Kate Keahey, currently a scientist focusing on virtualization, resource management and cloud computing at Argonne National Laboratory, agrees that outsourcing scientific applications is a common, long-standing desire, but also contends that the cloud paradigm shift has created opportunities for scientific users that the grid was unable to supply. While she feels that the grid did an enormous job of gathering momentum for distributed computing, building on the limitations using cloud computing has provided new possibilities.
As one of the world’s notable researchers working to make clouds more suitable for the complex needs of scientific users, Keahey contends that while there are opportunities in the cloud, there are also hurdles that remain. However, as the space matures and more tools and processes are developed, the cloud might become more viable for scientists to focus exclusively on their work, shedding the complexities of at least some of their physical resources, and realizing the goal of obtaining on-demand, elastic provisioning as needed.
In addition to her roles at Argonne and as a fellow at the University of Chicago’s Computation Institute, she leads the Nimbus Project, which provides scientists an open source toolkit that allows them to turn their existing clusters into Infrastructure as a Service (IaaS) clouds.
In the following interview we talked about her background with distributed computing, limitations of the grid, challenges and benefits of cloud computing for HPC and her view on critical elements that the community as a whole—vendor, users, and scientists alike—will need to address as the space matures.
HPCc: Where was your interest in distributed systems and grids piqued?

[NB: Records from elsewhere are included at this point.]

{"formula": "Ba3 Cl2 O5 Sc2", "sg": "I4/mmm", "xc": "r²SCAN0", "calculated least direct gap [eV]": 6.50, "density [g/cm³]": 5.01, "energy above competing phases [meV/atom]": -15}
{"formula": "Ag1 F1", "sg": "P63/mmc", "xc": "r²SCAN+rVV10", "magnetic moment [μB per atom]": 0.00}
{"formula": "La1 Pt4 Si2", "sg": "P42/mnm", "xc": "r2SCAN", "formation energy [eV per atom]": -0.97}
{"formula": "F6 Ti1 Zr1", "sg": "Fm-3m", "xc": "r²SCAN+U", "calculated band gap [eV]": 1.32}
{"formula": "Cs1 Fe2 Sb2", "sg": "Cmcm", "xc": "r2SCAN", "volume [Å³ per atom]": 28.9, "experiment": "Cs1 Fe2 Sb2 (I4/mmm): volume = 24.62 Å³/atom (diffraction)"}
{"formula": "Ca2Pt2Tl", "sg": "Immm", "xc": "r2SCAN", "magnetic moment [μB per atom]": 0.00}
{"formula": "Au3 K1 Te2", "sg": "P-3m1", "xc": "HSE06", "calculated least direct gap [eV]": 1.97}
{"formula": "Co1 H3 O3", "sg": "R3c", "xc": "r²SCAN+U+rVV10", "magnetic moment [μB per atom]": 0.00}
{"formula": "Ag1 Ga1 P2 S6", "sg": "P-31c", "xc": "GW (G0W0@r²SCAN)", "calculated band gap [eV]": 2.11}
{"formula": "Al2 Ce1", "sg": "P6/mmm", "xc": "r2SCAN", "volume [Å³ per atom]": 22.8, "experiment": "Al2 Ce1 (Fd-3m): volume = 21.74 Å³/atom (diffraction)"}
{"formula": "BaSrCo2O6", "sg": "P-6m2", "xc": "r²SCAN+U", "formation energy [eV per atom]": -1.93}
{"formula": "Li3 S4 Ta1", "sg": "Pmn21", "xc": "PBE", "formation energy [eV per atom]": -1.21}
{"formula": "Ba1 Pt2 Zn3", "sg": "P6/mmm", "xc": "r2SCAN", "bulk modulus [GPa]": 95}
{"formula": "K2OsTaO6", "sg": "Fm-3m", "xc": "a learned potential, on a structure that the potential relaxed and DFT didn't", "volume by a learned potential, on a structure that it relaxed and DFT didn't [Å³ per atom]": 12.13, "formation energy by a learned potential, on a structure that it relaxed and DFT didn't [eV per atom]": -2.144, "energy above rivals by a learned potential, on a structure that it relaxed and DFT didn't [meV per atom]": 19}
{"formula": "Na2GeSe3", "sg": "P21/c", "xc": "r²SCAN+rVV10", "density [g/cm³]": 3.80, "energy above competing phases [meV/atom]": -7, "cohesive energy [eV/atom]": 3.29, "experiment": "Na2GeSe3 (monoclinic, second modification): density = 3.76 g/cm³ (experimental density)"}
{"formula": "Co10 Ge3 O16", "sg": "R-3m", "xc": "r2SCAN", "calculated least direct gap [eV]": 0.96}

Keahey: As a grad student, in 1995, I worked on the iWay experiment, which involved combining supercomputers using fast networks—this was amazing event; we were all trying to build applications that would run on these distributed supercomputers. For this experiment, I implemented the communication system that allowed an application to run on four supercomputers in distributed locations across the country, Cornell Technology Center, Pittsburgh Supercomputing Center, Indiana and NCSA. The application was simulating galaxy collisions -- Andromeda and Milky Way (which is supposed to happen sometime in future)—the simulation ran across all of those supercomputers; it ran for 25 hours and produced the right results.
This was an incredibly interesting experiment in that it highlighted the potential of combining supercomputers over the network. It was one of the most game-changing events I have seen. After the Supercomputing Conference that year it felt like the world had changed in some way—that now it was possible to connect very distributed supercomputers by networks and have them work in this configuration. What kind of applications would be best for this, that was still a questions, but it was clear that supercomputers no longer would be just isolated machines.

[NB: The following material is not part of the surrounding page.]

Simulation summary

Task: estimate the one-shot HSE06 on r2SCAN+rVV10 orbitals and geometries result for a free-standing (001) film of 6 cation layers cut from antipolar orthorhombic (Pbca) Hf0.5Zr0.5O2 (indexed on a 10.0 × 5.2 × 5.1 Å cell, Hf and Zr in alternate planes, with 2 H2O taken up on each face per 53 Å² cell) (remark: not checked against measurements; sensitive to the arrangement of H).
Answer: ΔIP vs. bare film (bulk VBM reference, mean of both surfaces) -0.85 eV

We ran r2SCAN+rVV10 on rhombohedral TlAcI (R-3m) (at 300 kelvin) and found that its phonon frequency below which 50% of the heat is carried for a grain size of 100 nm is 33 cm⁻¹ and its phonon frequency below which 90% of the heat is carried for a grain size of 100 nm is 93 cm⁻¹.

HPCc: Following the iWay experiment you eventually went on to Argonne where you worked on extending some of the lessons learned from this experience. What were some of the ways you started examining the possibilities of networks and the grid early on there?
Keahey: When I started working with grids, I noticed that something was missing; it was hard for application groups to use remote resources not because they were inaccessible but because they did not support the complex, application-specific environments required by scientific codes.
I was working with Fusion scientists at that time—they had a code that was so complex it required upgrades that took a specialist 24 hours to install, yet it was a very widely-used code in the community that everyone wanted to work with… It required a specific versions of the operating system, libraries ands tools. Running it on distributed grid sites was not an option because the environment on those sites did not typically support this finicky software stack. So in practice the complexity of the code prevented scientists from provisioning remote resources to run it on.
HPCc: What were some of the solutions you came up with at Argonne to make up for some of the environment management and control issues with grid?
Keahey: We were trying to solve this “environment incompatibility” problem for the scientists so that their applications could run on any remote resource and eventually came up with virtualization. With virtualization, we knew we could create whatever environment was needed for a particular code in a virtual machine--then we could run that virtual machine on someone else’s resource. That did solve the problem--but not without creating a number of other problems in the process.
As an outsourcing paradigm, grid had the shortcoming that it didn’t recognize environment as an important aspect of outsourcing—to some extent probably because there was nothing to be done about it. Virtualization tools were not well developed at that point. Cloud computing recognizes the importance of an environment – an appliance -- and uses virtualization to provide the required capability. Why is virtualization so good at this? Because it can isolate the virtual machine from the underlying hardware. It now became possible for providers to host virtual machines s on their resources. Before you couldn’t give a user root on your resources because once they had it they could do something bad; but now you can run a virtual machine and they can have root on that VM since they are isolated from the actual hardware on which the VM is run.
HPCc: You saw several early case studies for cloud computing within the context of working around grid challenges—what were some of these experiences?
Keahey: The project with the Fusion scientists was one of the most inspiring. The code complexity I mentioned was not the only issue we were trying to find solutions for, there was another feature the Fusion scientists wanted. As they run their experiments, they need to quickly analyze the outcomes on the fly in order to tune the experimental parameters as the experiment goes on. This analysis requires running codes with very quick turnarounds. To provide this very quick turnaround, they had a cluster dedicated just for this experiment support, which was only used maybe something like 10% of the year.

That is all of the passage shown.